Imaginar un futuro

logo-expo

Pamela Castillo's proposal forces modernity to take a step back. That modernity that was "made concrete" and became cement by establishing a reticular checkerboard, and implanted a fiction of order.

One of the principles of permaculture is that "wealth is on the margins", and following that guideline is that the "Imagining a future" project investigates the urban peripheries, full of "gaps of modernity". Research on ancient forms, techniques and materials becomes a possibility to activate a future that eludes dystopia. It is an invitation to subvert the modern order that characterizes as "less civilized" what is ancestral, capable of altering the linear vision of progressive time, placing itself precisely in the possibility of a future: a distorted temporality.

Likewise, Pamela Castillo's work draws on the reflections of feminist urbanism, which questions the hierarchy of public space, and its transfer and reflection to the private space.

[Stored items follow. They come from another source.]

compound, symmetry, case, method, remark, result, experimental value
NaMgCoH6, P3m1, -, r2SCAN, -, magnetization M 0.00 μB per atom, -
O₂Ti, "P2/m, No. 10", -, r2SCAN, -, heat of formation -3.29 eV atom⁻¹, O2Ti (phase not stated): formation enthalpy = -944.7 kJ/mol (298 K)
BaKP, "P6₃/mmc, No. 194", -, HSE06, -, theoretical bandgap energy 1.26 eV, -
HfN₂O₃Ti₂, "Cmcm, No. 63", -, "an independent-particle absorption spectrum (r²SCAN, shifted to HSE06's gap)", -, Δn(589 nm) 0.450; RI at 589 nm 2.62; theoretical optical absorption edge minus bandgap 0.43 eV, -
ZrNi3, P63/mmc, -, r2SCAN, -, theoretical density 8.66 g/cm3; energy relative to the most stable decomposition products -31 meV per atom; atomization energy per atom 5.35 eV atom⁻¹; density of states at the Fermi energy 0.18 per eV per atom, -
NaO₈S₂Sc, "C2/m, No. 12", -, r2SCAN, -, "frequency of the strongest IR mode between 770 and 1250 cm⁻¹ 1013 1/cm; strength of the most intense infrared absorption line from 770 to 1250 cm⁻¹, normalised to the whole-spectrum total 27 %; IR intensity of the strongest mode between 770 and 1250 cm⁻¹ 2621 km/mol per formula unit; volume-normalized sum of IR mode intensities from 770 to 1250 cm⁻¹ 43.18 km/mol per Å³", -
ReSbW, "F4̄3m, No. 216", -, r2SCAN, -, theoretical density 14.01 g/cm3; atomization energy per atom 5.65 eV atom⁻¹; density of states at the Fermi energy 0.126 per eV per atom, -
TbScTa2O8, C2, -, PBEsol, -, "lowest eigenvalue of the piezoelectric strain tensor d_3jk (field along polar axis 3) -1.5 pC/N; highest piezoelectric coupling k² for thickness-shear vibration 9.0 %; largest thin-film transverse piezoelectric coefficient e31,f 1.43 C m⁻²; maximum piezoelectric energy-harvesting FOM (e31,f)²/(ε_0ε_r) 9.6 GPa", -
AgNO₃ phase II, -, -, r²SCAN+rVV10, -, atomic volume 12.0 A^3/atom, volume = 12.97 Å³/atom (diffraction)
CdNa₂S₄Sn, "I4̄2m, No. 121", -, r²SCAN+rVV10, -, theoretical density 3.84 g/cm3; energy relative to the most stable decomposition products 64 meV per atom; atomization energy per atom 3.34 eV atom⁻¹, -
AgHg₃ITe₃, "Cm, No. 8", -, HSE06+D3, -, atomic volume 33.6 A^3/atom, -
BiCs₂H, "Pnma, No. 62", -, r2SCAN, -, theoretical minimum vertical gap between the valence and conduction bands 1.12 eV, -
LuPdPtSn, "F4̄3m, No. 216", -, r2SCAN, -, magnetization M 0.00 μB per atom, -
CsCuO, "Cmcm, No. 63", -, HSE06, -, theoretical minimum vertical gap between the valence and conduction bands 2.45 eV; theoretical density 4.35 g/cm3; energy relative to the most stable decomposition products -59 meV per atom, -
AgCdPPd₄, "P4/mmm, No. 123", -, PBEsol, -, magnetization M 0.00 μB per atom, -
PdTiS2, P3m1, -, HSE06, -, theoretical bandgap energy 0.42 eV, -
FH₂PdSr, "P4/mmm, No. 123", -, r2SCAN, -, heat of formation -1.34 eV atom⁻¹, -
Ge₃Pt₄Rb, "P4/mmm, No. 123", -, r2SCAN, -, ρ(300 K) 29.7 uOhm cm, -
AuBr₂K, "I4/mcm, No. 140", -, r²SCAN+rVV10, -, heat of formation -1.02 eV atom⁻¹, -
SnO2, Pnma, -, r²SCAN+rVV10, without LO-TO splitting, maximum zone-center phonon frequency (no LO-TO splitting) 771 1/cm, "SnO2 (rutile, P42/mnm): highest zone-centre phonon = 776 cm⁻¹ (B2g Raman)"
BBrH₄Li₂, "Pna2₁, No. 33", -, r2SCAN, without LO-TO splitting, maximum zone-center phonon frequency (no LO-TO splitting) 2475 1/cm, -
Cs2PdBr4Cl2, I4/mmm, -, r²SCAN+rVV10, -, atomic volume 31.5 A^3/atom, -
LiNi₃O₄, "Cmmm, No. 65", -, r²SCAN+U, -, atomic volume 8.8 A^3/atom, -
α-FSY, -, -, r2SCAN, -, heat of formation -3.35 eV atom⁻¹, -
Ba₂CaLaSb₃, "Cc, No. 9", -, r²SCAN+rVV10, -, theoretical density 5.38 g/cm3; energy relative to the most stable decomposition products 25 meV per atom; atomization energy per atom 4.10 eV atom⁻¹, -
wolframite-type GaO₄Ta, -, "temperature: 300, grain: 20", r2SCAN, -, "maximum directional lattice thermal conductivity at room temperature from the Boltzmann transport equation with r2SCAN 11.78 W/m-K; lowest principal lattice thermal conductivity at room temperature from the phonon Boltzmann equation with r2SCAN force constants 7.00 W/m-K; κph anisotropy ratio (max/min, 300 K, r2SCAN-BTE) 1.68; direction-averaged phonon thermal conductivity of the isotopically pure crystal at room temperature from the Boltzmann transport equation with r2SCAN 9.64 W/m-K; r2SCAN Boltzmann-equation mean phonon linewidth relative to frequency at room temperature 1.8 %; Wigner coherence term as a fraction of the total lattice thermal conductivity at room temperature (r2SCAN, Boltzmann transport) 5 %", -
Br₂CTi₂, "P3̄m1, No. 164", -, linear response in PBEsol, -, dimensionless e-ph coupling constant 0.12, -
SnTiZr, "P6₃/mmc, No. 194", -, r2SCAN, -, atomic volume 20.0 A^3/atom, -
YP2O6F, I212121, -, r2SCAN, -, atomic volume 13.6 A^3/atom, -
Fe₂Si₂Zr, "I4/mmm, No. 139", -, r2SCAN, -, "total solar absorptance of a smooth, flat surface 44 %; visible light transmission (VLT) at 200 nm film thickness 0.0 %; reflectance at 633 nm 58 %; localised surface plasmon Q factor (−ε1/ε2) for 633 nm light 0.00; difference in reflectivity between polarization directions at a wavelength of 633 nm 5 points", -
CaGeHNi, "P4/nmm, No. 129", -, r2SCAN, -, magnetization M 0.00 μB per atom, -
Be₂Li₂SiTe₅, "Imm2, No. 44", -, r2SCAN, -, "DOS effective mass of electrons mde 2.09 m0; smallest principal value of the conduction-band effective mass tensor 0.13 m0; electron effective mass in the heaviest direction 16.16 m0; interband spacing to the next-higher band at the electron band edge 1.84 eV; m*_DOS,h 1.03 m0; smallest principal effective mass of holes 0.23 m0", -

In fact, it is possible that the sharp distinction between public and private is nothing more than a consequence of the patriarchal distribution of space, called into question by the affirmative nature of nature itself, which invades and hacks the impositions of concrete.

The discourse of this project, which is not only a website but also a pedagogical project and a series of interventions in the public space, should not be read in an environmentalist key or in alliance with green capitalism, but from a critical perspective that seeks to transform the western ways of colonizing space, which establishes differences and hierarchies in the form of binomials: between private and public, between inside and outside, between center and periphery.

In short, Pamela Castillo's project is an invitation to think about living from a material perspective, which incorporates as much the foundations of our subjectivity as the ways in which we organize ourselves communally.